3. Pope Hadrian. A case study in conversion and one of only two contemporary popes in the Divine Comedy who are not in Hell.

4. There is an unnerving and arresting moment when Dante reaches the final stage of Purgatory, where the lustful are cleansed. Up until this point, Dante has moved through Purgatory much as he did in Hell, observing the punishments and penances and conversing with those who receive them. After having conversed with some of the lustful, however, there is a turn. The angel on the other side of the flames informs Dante that he too must pass through the cleansing fire. His sins too must be purged. The point where he can be a passive observer has ended. Dante's turn has come- he too must die to self utterly just as the other penitents are. There is a jarring here, a shock and mental rebellion, like a wartime journalist who suddenly finds himself captured by the enemy and threatened at gunpoint. "I became, when seeing what he meant, as though, still living, placed within a tomb. Over my suppliant hands entwined, I leaned just staring at the fire, imagining bodies of human beings I'd seen burn." Virgil is honest with Dante but at the same time reassuring. "My dearest son, here may be agony but never death...Have done, I say, have done with fearfulness. Turn this way. Come, and enter safely in!" The fire is no mere pious abstraction but a true penance, and Dante, when he has entered into it, describes both the sheer, mind-numbing pain of it and yet the hope that springs from it at the same time. "Once within, I could have flung myself for coolness in a vat of boiling glass....And guiding us, a voice sang from beyond." Here is the heart of Purgatory- the pain of every vice rejected and burned away, every bad habit, every sin that we would like to hang onto submitted to the divine cleansing and purged away forever. The divine scrubbing that leaves the skin raw but finally cleans away every last skerrick of mud. I too fear it and long for it.

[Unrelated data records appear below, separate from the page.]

When AlScY2O6 in R-3 is calculated with r2SCAN, the a-axis length is 5.483 Å, the c-axis lattice parameter is 13.08 Å, the D_calc is 5.060 g cm⁻³ and the mean nearest-neighbor separation is 1.986 Å.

[HSE03] ordered Hg0.5Zn0.5S (P3m1): theoretical band gap = 1.18 eV
[DFT (LDA)] ordered In0.25Ga0.75Se0.25S0.75 (P3m1): theoretical band gap = 1.07 eV
[DFT-PBEsol] ScAlO3 (C2/m), under uniaxial strain of -2.25% in the [100] direction: theoretical band gap = 4.19 eV
[optB88-vdW] IrCo (R-3m): theoretical band gap = 0.00 eV
[WC] ordered LiTa0.5Nb0.5O3 (R3): theoretical band gap = 3.54 eV
[DFT (LDA)] ordered SnZr0.5Ti0.5O3 (Pmm2): theoretical band gap = 1.46 eV
[DFT-PBEsol] Ti2Ta2Ru5Ni (P4mm): theoretical band gap = 0.00 eV
[DFT (LDA)] Hf2ZrSe6 (P-3m1), -2.4% biaxial strain parallel to (0001): theoretical band gap = 0.00 eV
[AM05] HfWN (Cm), [100], [001] shear strain component = +3.38%: theoretical band gap = 0.00 eV
[GW (G0W0@PBEsol)] rock-salt SrTe (Fm-3m): theoretical band gap = 2.72 eV [experiment: smallest direct gap = 3.6 eV (optical spectroscopy)]
[PBE+D3(BJ)] ordered W0.5Mo0.5Se1.75Te0.25 (P3m1): theoretical band gap = 0.62 eV
[DFT-HSE06] KScTi2O6 (I-42m): theoretical band gap = 3.50 eV
[B3LYP] Ca5As3H (P6_3/mcm), +2% biaxial strain parallel to (0001): theoretical band gap = 1.50 eV
[DFT-PBEsol] WNbAlN3 (P-6): theoretical band gap = 0.00 eV
[PBE0] CuSb4AlTe8 (C2/m): theoretical band gap = 0.16 eV
[DFT-HSE06] diamond-cubic Ge (Fd-3m), at 3 gigapascals: theoretical band gap = 0.60 eV
[rVV10] ordered W0.25Mo0.75O3 (Pm), -2.4% biaxial strain parallel to (001) (remark: doubtful): theoretical band gap = 1.05 eV
[GW (G0W0@PBE)] ordered Mg0.5Zn0.5Cl2 (P2/m): theoretical band gap = 6.48 eV
[RPBE] ordered CuIn0.5Al0.5O2 (P-3m1): theoretical band gap = 0.66 eV
[HSE06@PBE] ordered In0.25Ga0.75N (P3m1), under uniaxial strain of -1% in the [0001] direction: theoretical band gap = 1.93 eV [experiment: In0.25Ga0.75N (alloy, wurtzite, P63mc): band gap = 2.71 eV (film, spectroscopic ellipsometry)]
[DFT-PBEsol] SnSiC2 (P3m1): theoretical band gap = 0.93 eV
[DFT (LDA)] InSb3SeTe5 (Cm), in the unit cell of BiSb3SeTe5 (remark: doubtful: the gap is so narrow that the bands may be crossed or inverted): theoretical band gap = 0.06 eV
[PBE0@PBE] HfGeO4 (I41/a), at 10 GPa: theoretical band gap = 7.27 eV
[DFT-PBE] NaMoC3 (Pm-3m): theoretical band gap = 0.00 eV
[DFT-PBE] Mn2Sb (P4/nmm), [001], [110] shear strain component = +4.5% (remark: not the ground state): theoretical band gap = 0.00 eV
[GLLB-SC] MgGeO3 (Cm), uniaxial ε_[100] = +1%, ε⊥ = 0: theoretical band gap = 2.35 eV [experiment: unstrained MgGeO3 (Pbca): optical gap = 5.68 eV (polycrystal, 295 K, diffuse reflectance)]
[DFT-r2SCAN] Sr4AlNbO8 (C2/m): theoretical band gap = 2.82 eV
[WC] ordered Hf0.5Zr0.5GeO4 (I-4m2), -4.5% biaxial strain parallel to (001): theoretical band gap = 4.20 eV
[HSE06@PBE] ordered Ga0.75Al0.25As0.75Sb0.25 (Cm), [010], [100] shear strain component = +3.6%: theoretical band gap = 1.03 eV
[DFT-r2SCAN] NaCrS2 (P-3m1): theoretical band gap = 1.68 eV
[DFT-PBEsol] zircon-type ScPO4, under uniaxial strain of +0.75% in the [110] direction: theoretical band gap = 4.66 eV [experiment: unstrained ScPO4 (I41/amd): optical gap = 7.5 eV (powder, exciton peak in VUV luminescence excitation spectrum)]
[DFT-PBEsol] GaSc2B3Sb6 (P3m1): theoretical band gap = 0.00 eV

5. The scene where Dante finally comes face-to-face with Beatrice is some of the most heart-wrenchingly beautiful poetry I have ever read. I don't say that lightly. There are so many layers to it also. I think I will have to read it many more times before I have properly internalised all that is in those verses. Some of my thoughts, having read it only once.

A reminder of grace. Virgil congratulates Dante immediately prior to the peak of Mt Purgatory on his long-fought-for maturity. From his first steps in Hell, where Dante wrongly sympathised with the damned, he has come a long way. Dante has reached a peak of understanding of the nature of virtue and vice, of what leads men to salvation and of what robs them of it. The reader feels a sense of achievement with him. Yet, in the moment he meets Beatrice at long last, all sense of achievement, every atom of pride, is gone. "There is not one gram of blood in me that does not tremble now." Beatrice shows Dante himself, tells him matter-of-factly the story of his life to the point where he had gone astray in the wood in which we found him at the beginning of the Divine Comedy, every moment of grace ignored or rejected, all his lost opportunities when God was seeking to draw him to Himself, when Beatrice was praying for him, and he refused. And Dante is reduced to a blubbering schoolboy, sobbing uncontrollably and barely able to form two words because he is too ashamed to speak. Summoning all his will, finally he speaks, acknowledging the truth of her words, whereupon she paints for him a different picture, a picture of his life as it should have been. With this in mind, Dante is drawn through the Rive Lethe, the river of forgetting, where the memory of all his sins is washed away as if they had never been (the baptismal symbolism is palpable) and, having reached the other sde, he looks into Beatrice's eyes and there sees Christ reflected. At this he is overcome with love, and the end of that canto bursts into florid praise. "Splendour of living and eternal light!"

Purgatorio has been a wondrous read, and I know there are parts I will return to many times to meditate on them more fully. But now, further up and further in. Paradiso awaits.